After Opal Tower | NSW President asks: ‘Where is the Quality?’

After Opal Tower | NSW President asks: ‘Where is the Quality?’

Where is the Quality?  

Kathlyn Loseby NSW Chapter President, Australian Institute of Architects

The Opal Tower debacle is just the latest headline case of the construction process letting down our community. Why is this happening?

The failure of the construction process didn’t occur overnight. It has developed over a period of time and for various reasons. But it all starts with inappropriate building contracts and a lack of separation and independent assessment by properly regulated and trained professionals. It has been a train wreck waiting to happen, and there have been plenty of warning signs over time. Reports such as the Lambert Building Professionals Act Review (2015) and the Shergold Weir report (2018) are but the tip of the iceberg.

Given this the Australian Institute of Architects (the Institute) has congratulated the government on moves to implement the majority of recommendations ensuing from the Shergold-Weir report – recommendations we called on government to adopt – and we welcome the recommendatons of the NSW government’s independent Opal Tower report released today. Namely, we strongly support the creation of a government-registered engineers database, independent third-party checks of critical design elements throughout high-rise construction, and the creation of a new Building Structure Review Board to establish and publish the facts relating to major structural damage of buildings arising from structural design and construction, to investigate their causes and to recommend regulatory changes as needed.

Practitioner regulation is key to Quality

The Institute has repeatedly lobbied government, released media statements, and joined with allied groups in a bid to effect changes needed to address construction process issues, including imposing tighter regulation of building practitioners that bring them closer into line with the standards applicable to architects.

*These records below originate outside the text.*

DFT results

Formula	Symmetry	Theory	Result	observed
GePSe	Pnna	HSE06 hybrid DFT	computed minimum direct energy gap 2.41 eV; computed Eg^SOC 2.21 eV	-
cubic Mg₂SiO₄	Fd3̄m, No. 227	HSE06 hybrid DFT	computed minimum direct energy gap 7.00 eV; computed Eg^SOC 6.99 eV	Mg2SiO4 (forsterite, Pnma): band gap 7.8 eV, band gap 8.4 eV (single crystal)
trigonal NiTa₂O₆	P321, No. 150	HSE06 hybrid DFT	computed minimum direct energy gap 4.52 eV; computed Eg^SOC 4.27 eV	-
NpGeBr6	C2/m	HSE06 hybrid DFT	computed minimum direct energy gap 2.06 eV	-
orthorhombic Li(NH₃)Cl	Cmc2₁, No. 36	r2SCAN+rVV10	computed minimum direct energy gap 5.58 eV	-
tetragonal Ba₂CuIrO₆	I4/m, No. 87	r2SCAN meta-GGA	computed minimum direct energy gap 0.63 eV; computed Eg^SOC 0.47 eV	-
cuspidine-type Sr₄Si₂O₇F₂	-	r2SCAN meta-GGA	computed minimum direct energy gap 5.05 eV	-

Architects spend five years at university training to improve our built environment for the whole community – for the person who will live in the house, work in the office, play sport in the hall, sit on the steps of the the town hall, walk their dog through the courtyard. We all use buildings and the spaces in between. We all need to feel safe and secure and receive value for money spent.

To become registered, an architect must complete further training and examination, and then undertake continuing professional development to maintain that status. The last thing architects want to see is the built environment we have trained hard to improve instead become diminished and ineffective. But the quality of outcomes that should result from our profession’s highly developed skill base has been undermined by a lack of regulation for other building practitioners.

The quality of constructed – as distinct from designed – outcomes has also been compromised by a culture hell bent on prioritising profit at quality’s expense.

How does that happen?

Procurement must begin prioritising Quality

Procurement predominantly involves a hierarchy of three crucial concerns: Time, Cost, and Quality. If time and cost predicate the majority of decisions, the scales will dip to their weight. Inevitably quality suffers.

For most major construction projects the design architect is lucky to get to document to 70% (60% or even 50% in some cases) before it goes to tender and the builder takes on all the risk. Only the design outline is certified by the architect and sub-contractors employed by the builder then self-certify their own work – or risk not getting paid.

An overwhelming emphasis on speed and minimising cost has driven this process.

Neither a one size fits all procurement approach or a simple ‘return to the old’ is the answer to this major issue, which impacts the entire community. We must put our collective brains together and devise a better process than we have now.

Yes, increasing quality will increase the construction costs and time. But throwing people out of an unsafe building costs substantially more and takes longer to fix – as will stakeholders’ confidence. What is the emotional cost to the residents and others directly impacted?  What is the financial cost to the financiers, to the original developer, the builder, the strata owners, and to the insurers?

Quality must become the top priority. We want a built environment where you can walk your children down the street, stop in a café for an ice cream, shop for your groceries, grab a book from the library, and return home all the while feeling safe and secure.